83 In summary, I am satisfied that a building scheme was established but the notification of it was not sufficient to give notice of it to the plaintiffs because a search of the title of the Land by the plaintiffs did not, and would not, reveal the existence of the scheme either directly, or indirectly by reference to any instrument referred to in the search of the title.
References to purported Building Schemes commonly appear on title documents in Victoria, but under close judicial scrutiny they are rarely proven. A question now exists whether Randell has made this process of atrophication effectively complete.
Solicitors and planners need to be aware that when making an application to the Supreme Court to modify a restrictive covenant via s84 of the Property Law Act 1958, any earlier application to modify a restrictive covenant via the Planning and Environment Act 1987 process needs to be fully disclosed to the judge hearing the later s84 application.
Part of the reason for this is that the Court’s current practice is to ensure that each and every beneficiary who objected to an earlier application (irrespective of its statutory basis) receives notice of the subsequent s84 application.
This can have a significant impact on the degree of opposition to the s84 application by reason of the broader notice requirements triggered by the Planning and Environment Act 1987 process. Under the planning permit process, each person who has the benefit of the covenant must receive written notice of an application to modify or remove a restrictive covenant.
In contrast, in a s84 application, notice is at the direction of the judge, but this is typically far narrower than direct notice to all beneficiaries.
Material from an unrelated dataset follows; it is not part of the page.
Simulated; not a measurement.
{"material": "amorphous SiO₂/largely crystalline HfO₂ with an oxide layer of 50% Sc and 50% Zr", "family": "dipole layers between amorphous silica and largely crystalline hafnia", "design": {"dopant": "Sc", "codopant": "Zr", "share": 50}, "added_cations_1e14_per_cm2": {"Sc": 3.63, "Zr": 3.63}, "method": "Learned potentials made this structure. NEP89 quenched the two films, and PET-MAD relaxed them, and then, with every mass set to 25 u, melted the middle of the stack at 5000 K, held it at 3200 K for 4.5 ps, cooled it to 1400 K in 9 ps and then to 100 K, and relaxed it. r²SCAN at 500 eV (PAW, Γ point, dipole correction) then relaxed it for up to 12 steps, towards 0.12 eV/Å. Atoms tagged 0 stayed where the potentials put them, and those tagged 2 moved as one body. The undoped stacks' and crystalline oxides' values were calculated beforehand in the DFT code, with the same PAW files. A threshold shift is the vacuum step of a blank, which is the same stack with a layer of HfO₂, less this stack's.", "check_against_measurements": "This method missed its check: for six elements, differences between mean shifts were 0.32 V off, where 0.25 was allowed and predicting no change gives 0.44. That supports a large change's direction, and not its size. The other quantities are unchecked. Measured with Sc alone, in other stacks: −0.05 V for a whole film of its oxide, with fixed charge taken out (Adachi et al., ECS Transactions 11(4), 157, 2007). No measured shift was compared for Zr.", "limits": "There is no silicon channel, gate metal or fixed charge, and the layer was put at the interface by hand. The potentials have no explicit long-range electrostatics. PET-MAD's energies favour large dipoles more than r²SCAN's do, so it probably exaggerates differences between layers. The slab's free faces can set its gap. The melt's height is fixed by an assumed volume for each oxide, which the added thickness mostly repeats.", "note": "This is one small glass. Its step scatters from glass to glass by 0.6 to 1.2 V, depending on the layer, so only the mean of many is a prediction. A state's shares are as the DFT code divides it among the atoms, and another division would give other shares.", "zero_of_the_shifts": "The blank only adds HfO₂ to HfO₂, which should shift nothing, yet its vacuum step lies 0.26 ± 0.05 V from that of the stack with no layer, for an unknown cause. So the zero of these shifts is unsure by about that much, and those from the blank were mostly more negative than the measured ones. This layer's mean shift is negative from the blank and positive from the stack with no layer, so the calculation doesn't show which way it moves a threshold.", "threshold_shift_of_all_cells_V": {"mean": -0.01, "standard_error": 0.059, "cells": 127, "mean_from_the_stack_with_no_layer": 0.251}, "r2SCAN": {"vacuum_step_hafnia_less_silica_eV": -1.633, "slab_gap_eV": 4.087, "highest_filled_state_shares": {"O": 0.95, "Si": 0.0, "Hf": 0.04, "Sc": 0.0, "Zr": 0.01}, "lowest_empty_state_shares": {"O": 0.4, "Si": 0.0, "Hf": 0.58, "Sc": 0.02, "Zr": 0.01}, "threshold_shift_V": -0.291, "largest_force_left_eV_per_angstrom": 0.054, "dopants": {"Sc": {"effective_coordination_number": 5.1, "oxygen_bond_angstrom": 2.088, "share_of_its_oxygens_on_Si": 0.45, "share_of_its_oxygens_on_Hf": 0.5}, "Zr": {"effective_coordination_number": 4.89, "oxygen_bond_angstrom": 2.051, "share_of_its_oxygens_on_Si": 0.45, "share_of_its_oxygens_on_Hf": 0.55}}, "Si_O_Si_bridges": 42, "oxygens_on_one_Si": 13, "O_O_bonds": 0}, "structure_from_the_learned_potentials": {"cell_angstrom": [10.5, 10.5, 29.0], "elements": "O O O O O Si O Si O O O O Si O Si O Si O Si O O O O Si O Si Si Si O Si O O O Si O Si Si O Si Si O O Si O O Si O Si O O O O O O O Si Si O O O O Si O O O O O O Si O O Si O O O O Hf O Hf Hf Hf Hf O O O O O O O Hf O O O O O O Hf O Hf Hf O O O O O O Hf O O O O Hf O Hf O O O Hf O Hf O O O O Hf O O O O O Hf Hf Hf O O Hf Hf O O Hf O Hf Hf Hf Sc O O Sc Sc Zr O O O O O O O O O O Sc Zr O O Zr Zr", "tags": "1110100010101001100111111110100100011111110100100011001110100000010000101121112222212122212111212212111121221121212122222211221222121111121121121111111111111111111111", "positions_angstrom": [[3.3, 1.873, 10.096], [2.32, 7.608, 9.877], [3.049, 5.743, 11.668], [7.817, 4.798, 8.048], [0.797, 2.846, 9.821], [1.522, 1.25, 6.297], [5.402, 3.393, 7.791], [4.64, 0.647, 6.428], [6.29, 0.233, 12.985], [2.52, 8.545, 5.477], [4.378, 4.584, 9.857], [1.077, 5.396, 6.778], [4.249, 0.69, 9.477], [9.558, 6.74, 8.009], [8.636, 4.002, 6.891], [9.443, 1.017, 9.351], [1.975, 6.966, 11.32], [3.071, 0.876, 6.183], [10.462, 2.067, 8.65], [4.157, 9.496, 12.34], [2.146, 7.974, 12.547], [7.835, 7.166, 9.636], [1.342, 4.942, 14.64], [9.557, 5.604, 11.742], [9.31, 4.442, 12.777], [3.399, 8.527, 13.424], [3.499, 2.608, 15.79], [1.106, 8.886, 6.194], [8.569, 6.958, 12.084], [4.436, 5.568, 5.796], [0.708, 10.421, 5.734], [1.943, 2.773, 12.203], [4.964, 9.688, 5.794], [10.241, 6.297, 6.589], [1.336, 2.779, 5.691], [5.626, 9.934, 11.815], [4.612, 5.19, 11.351], [9.131, 1.285, 12.012], [5.553, 3.943, 14.195], [9.774, 0.402, 10.853], [4.563, 7.444, 13.788], [9.224, 5.057, 10.234], [2.011, 4.146, 6.324], [2.717, 9.06, 14.779], [1.316, 8.785, 7.821], [4.153, 4.334, 8.275], [5.828, 6.161, 11.586], [5.995, 3.208, 6.266], [0.04, 7.7, 5.811], [4.352, 5.691, 7.416], [0.559, 6.226, 11.542], [7.337, 5.368, 18.015], [7.597, 3.036, 6.161], [9.241, 5.176, 5.922], [3.122, 10.045, 9.509], [1.779, 1.978, 10.815], [8.109, 8.098, 10.932], [9.753, 3.099, 7.632], [6.682, 8.65, 11.588], [5.626, 4.54, 5.402], [3.855, 8.33, 7.716], [4.02, 8.399, 6.086], [4.667, 7.1, 5.35], [5.421, 1.825, 5.662], [1.115, 1.322, 7.842], [5.467, 0.286, 10.46], [2.792, 3.655, 7.677], [5.012, 0.698, 8.012], [2.661, 8.774, 8.738], [3.067, 4.83, 5.282], [4.641, 4.182, 12.667], [8.626, 5.834, 8.977], [9.328, 5.632, 16.406], [5.759, 5.639, 20.105], [2.27, 2.034, 23.717], [7.091, 0.784, 19.306], [3.874, 9.447, 19.394], [5.779, 8.66, 19.678], [7.519, 8.432, 23.29], [2.268, 5.845, 22.195], [0.519, 8.433, 23.293], [0.52, 3.181, 23.292], [7.52, 6.958, 21.902], [9.452, 0.235, 20.101], [0.518, 9.683, 21.708], [2.112, 0.337, 20.04], [0.52, 1.71, 21.902], [5.77, 7.287, 23.716], [0.52, 4.433, 21.71], [9.114, 6.642, 18.132], [9.267, 9.726, 23.663], [8.577, 10.177, 17.661], [2.247, 5.543, 20.114], [2.871, 10.2, 17.525], [9.268, 2.034, 23.716], [9.222, 2.982, 19.97], [4.02, 8.431, 23.293], [7.518, 1.709, 21.902], [5.873, 1.632, 17.943], [5.768, 5.845, 22.194], [9.278, 5.511, 19.849], [0.511, 0.264, 17.949], [9.274, 3.268, 15.35], [2.206, 8.221, 19.859], [2.269, 7.285, 23.718], [3.966, 2.55, 17.378], [5.768, 0.596, 22.192], [9.269, 7.285, 23.718], [7.772, 2.809, 17.797], [9.447, 8.178, 19.574], [4.017, 4.431, 21.711], [0.562, 9.407, 19.559], [7.518, 9.682, 21.706], [2.373, 6.721, 18.46], [4.017, 9.681, 21.709], [2.359, 3.047, 19.642], [2.266, 9.726, 23.666], [2.268, 0.596, 22.193], [0.519, 6.96, 21.903], [9.269, 0.597, 22.191], [5.769, 2.036, 23.717], [5.768, 4.477, 23.668], [8.163, 0.924, 14.748], [10.193, 9.492, 15.412], [7.519, 3.181, 23.293], [4.019, 1.709, 21.903], [6.252, 0.264, 16.478], [4.019, 6.958, 21.906], [7.517, 4.432, 21.709], [2.266, 4.476, 23.669], [7.523, 4.099, 19.603], [9.269, 5.846, 22.193], [7.697, 9.366, 19.419], [0.936, 0.545, 10.98], [3.933, 3.938, 14.881], [2.239, 1.492, 18.27], [4.052, 4.202, 19.621], [9.268, 4.475, 23.666], [7.344, 8.28, 14.682], [9.228, 1.461, 18.495], [5.769, 9.727, 23.666], [0.523, 4.091, 19.616], [8.269, 9.737, 15.723], [4.019, 3.181, 23.294], [2.528, 4.289, 13.242], [3.991, 7.9, 18.017], [0.33, 2.742, 18.049], [7.729, 4.273, 16.224], [8.699, 2.58, 13.404], [0.389, 4.176, 16.109], [4.055, 1.384, 14.919], [9.173, 9.333, 10.823], [3.976, 5.429, 18.095], [5.742, 3.143, 19.47], [4.475, 0.809, 19.13], [6.422, 5.306, 14.557], [6.63, 2.899, 13.453], [6.057, 3.091, 15.757], [0.868, 7.956, 17.609], [0.842, 5.303, 17.972], [5.714, 6.895, 18.488], [6.458, 7.041, 13.442], [1.899, 2.543, 16.066], [7.509, 7.853, 17.911], [1.438, 9.391, 16.268], [6.077, 1.184, 14.671]]}, "structure_after_r2SCAN": {"cell_angstrom": [10.5, 10.5, 29.0], "elements": "O O O O O Si O Si O O O O Si O Si O Si O Si O O O O Si O Si Si Si O Si O O O Si O Si Si O Si Si O O Si O O Si O Si O O O O O O O Si Si O O O O Si O O O O O O Si O O Si O O O O Hf O Hf Hf Hf Hf O O O O O O O Hf O O O O O O Hf O Hf Hf O O O O O O Hf O O O O Hf O Hf O O O Hf O Hf O O O O Hf O O O O O Hf Hf Hf O O Hf Hf O O Hf O Hf Hf Hf Sc O O Sc Sc Zr O O O O O O O O O O Sc Zr O O Zr Zr", "tags": "1110100010101001100111111110100100011111110100100011001110100000010000101121112222212122212111212212111121221121212122222211221222121111121121121111111111111111111111", "positions_angstrom": [[3.31, 1.895, 10.054], [2.362, 7.613, 9.883], [3.12, 5.733, 11.643], [7.817, 4.798, 8.048], [0.791, 2.843, 9.826], [1.522, 1.25, 6.297], [5.402, 3.393, 7.791], [4.64, 0.647, 6.428], [6.272, 0.146, 12.985], [2.52, 8.545, 5.477], [4.41, 4.586, 9.838], [1.077, 5.396, 6.778], [4.262, 0.704, 9.464], [9.558, 6.74, 8.009], [8.636, 4.002, 6.891], [9.452, 1.0, 9.323], [2.032, 6.955, 11.318], [3.071, 0.876, 6.183], [10.462, 2.067, 8.65], [4.197, 9.419, 12.13], [2.202, 7.929, 12.574], [7.834, 7.164, 9.606], [1.551, 5.046, 14.447], [9.616, 5.626, 11.71], [9.401, 4.479, 12.762], [3.491, 8.564, 13.331], [3.733, 2.771, 15.649], [1.106, 8.886, 6.194], [8.627, 6.982, 12.034], [4.436, 5.568, 5.796], [0.708, 10.421, 5.734], [1.986, 2.727, 12.183], [4.964, 9.688, 5.794], [10.241, 6.297, 6.589], [1.336, 2.779, 5.691], [5.671, 9.936, 11.727], [4.695, 5.231, 11.292], [9.199, 1.255, 11.962], [5.763, 3.998, 14.074], [9.832, 0.373, 10.802], [4.66, 7.523, 13.78], [9.233, 5.06, 10.227], [2.011, 4.146, 6.324], [2.878, 9.296, 14.623], [1.316, 8.785, 7.821], [4.153, 4.334, 8.275], [5.855, 6.262, 11.505], [5.995, 3.208, 6.266], [0.04, 7.7, 5.811], [4.352, 5.691, 7.416], [0.604, 6.242, 11.475], [7.651, 5.679, 17.785], [7.597, 3.036, 6.161], [9.241, 5.176, 5.922], [3.149, 10.047, 9.497], [1.801, 1.965, 10.782], [8.173, 8.107, 10.868], [9.753, 3.099, 7.632], [6.764, 8.692, 11.502], [5.626, 4.54, 5.402], [3.855, 8.33, 7.716], [4.02, 8.399, 6.086], [4.667, 7.1, 5.35], [5.421, 1.825, 5.662], [1.115, 1.322, 7.842], [5.515, 0.363, 10.431], [2.792, 3.655, 7.677], [5.012, 0.698, 8.012], [2.661, 8.774, 8.738], [3.067, 4.83, 5.282], [4.816, 4.18, 12.556], [8.626, 5.834, 8.977], [9.61, 5.802, 16.178], [6.089, 5.934, 19.865], [2.604, 2.322, 23.489], [7.409, 1.078, 19.152], [4.199, 9.703, 19.147], [6.132, 8.911, 19.397], [7.854, 8.72, 23.062], [2.602, 6.134, 21.967], [0.854, 8.721, 23.065], [0.854, 3.47, 23.064], [7.854, 7.247, 21.674], [9.783, 0.515, 19.887], [0.853, 9.972, 21.48], [2.415, 0.6, 19.837], [0.854, 1.999, 21.675], [6.105, 7.575, 23.488], [0.854, 4.722, 21.482], [9.481, 6.912, 17.867], [9.602, 10.014, 23.436], [8.856, 10.517, 17.48], [2.58, 5.83, 19.881], [3.144, 10.429, 17.369], [9.603, 2.322, 23.488], [9.534, 3.286, 19.775], [4.354, 8.72, 23.066], [7.853, 1.997, 21.674], [6.174, 1.904, 17.779], [6.103, 6.134, 21.966], [9.606, 5.809, 19.606], [0.791, 0.521, 17.726], [9.509, 3.351, 15.27], [2.533, 8.483, 19.618], [2.603, 7.573, 23.491], [4.222, 2.744, 17.218], [6.102, 0.884, 21.964], [9.603, 7.573, 23.49], [8.055, 3.104, 17.638], [9.747, 8.457, 19.339], [4.351, 4.72, 21.483], [0.874, 9.665, 19.363], [7.853, 9.971, 21.479], [2.7, 6.983, 18.22], [4.352, 9.97, 21.481], [2.667, 3.326, 19.444], [2.601, 10.015, 23.439], [2.603, 0.885, 21.965], [0.854, 7.248, 21.675], [9.604, 0.885, 21.963], [6.103, 2.324, 23.489], [6.103, 4.766, 23.441], [8.326, 0.944, 14.632], [10.334, 9.53, 15.301], [7.853, 3.469, 23.065], [4.354, 1.998, 21.676], [6.429, 0.402, 16.424], [4.353, 7.246, 21.678], [7.851, 4.721, 21.481], [2.6, 4.765, 23.442], [7.827, 4.409, 19.385], [9.604, 6.134, 21.966], [8.02, 9.659, 19.192], [0.987, 0.517, 10.919], [4.177, 4.115, 14.796], [2.522, 1.742, 18.107], [4.359, 4.48, 19.405], [9.603, 4.763, 23.438], [7.475, 8.33, 14.578], [9.519, 1.76, 18.302], [6.104, 10.015, 23.438], [0.835, 4.377, 19.41], [8.428, 9.765, 15.664], [4.354, 3.469, 23.066], [2.715, 4.238, 13.149], [4.322, 8.144, 17.78], [0.644, 3.008, 17.871], [7.979, 4.485, 16.03], [8.879, 2.583, 13.345], [0.618, 4.334, 15.952], [4.259, 1.573, 14.735], [9.264, 9.304, 10.757], [4.289, 5.668, 17.854], [6.047, 3.435, 19.27], [4.805, 1.064, 18.984], [6.642, 5.366, 14.385], [6.801, 2.91, 13.341], [6.311, 3.192, 15.659], [1.14, 8.194, 17.415], [1.138, 5.57, 17.747], [6.056, 7.168, 18.21], [6.552, 7.139, 13.348], [2.137, 2.684, 15.891], [7.901, 8.183, 17.542], [1.613, 9.681, 16.101], [6.262, 1.233, 14.583]]}, "run_times": ["melt and quench of 2 cells with the learned potential PET-MAD, 64 runs (166 atoms): 2,042 to 5,586 s each on 4 vCPUs (AMD EPYC, Intel Xeon).", "r²SCAN relaxation, 128 runs (166 atoms): 121 to 901 s each on 16 vCPUs (AMD EPYC, Intel Xeon).", "HSE06 single point, 4 runs (166 atoms): 577 to 1,641 s each on 16 vCPUs (AMD EPYC, Intel Xeon)."]}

In recent times, we have found that the Court directing written notice to more distant beneficiaries can have a significant impact on the conduct of the s84 application, by triggering the opposition of parties that might otherwise not have been involved in the s84 process, were it not for this broader notice obligation.
It is often thought that there is little downside in making a speculative application to modify a covenant via the Planning and Environment Act 1987 process, before commencing an application in the Supreme Court, because the only downside is the cost of advertising and a modest application fee. If our experience is anything to go by, there is an additional consequence to consider.
In April 2019, in Re: EAPE (Holdings) Pty Ltd  VSC 242, the Supreme Court found that when advancing a case for the modification of a single dwelling covenant, it is legitimate to say that the proposal for modification should be compared against a rooming house–an as-of-right land use arguably providing accommodation to the lowest end of the rental market.
This is potentially significant, because until this time, the comparator typically used in argument before the Court is a large single dwelling that would not need planning permission. In other words, applicants often argue:
– I can build this large house without modifying the covenant;
– given that my proposal for two or more dwellings is lower in impact than a large house, I should be allowed to modify the covenant for there is, relatively speaking, no substantial injury to beneficiaries by the covenant being so modified.
Now, applicants before the Court can legitimately invite the court to compare the proposed modification with the impact that beneficiaries might experience if the land was instead developed and used as a rooming house, with the increased activity, noise and parking impacts that routinely accompany such uses.
In EAPE the Court placed considerable emphasis on the plaintiff’s apparently genuine intentions to pursue the rooming house option in the event the modification was not granted, but one can imagine judges in future cases simply being convinced that a rooming house was a reasonably likely outcome of its refusal to modify a covenant: see Prowse v Johnston  VSC 4 at 120.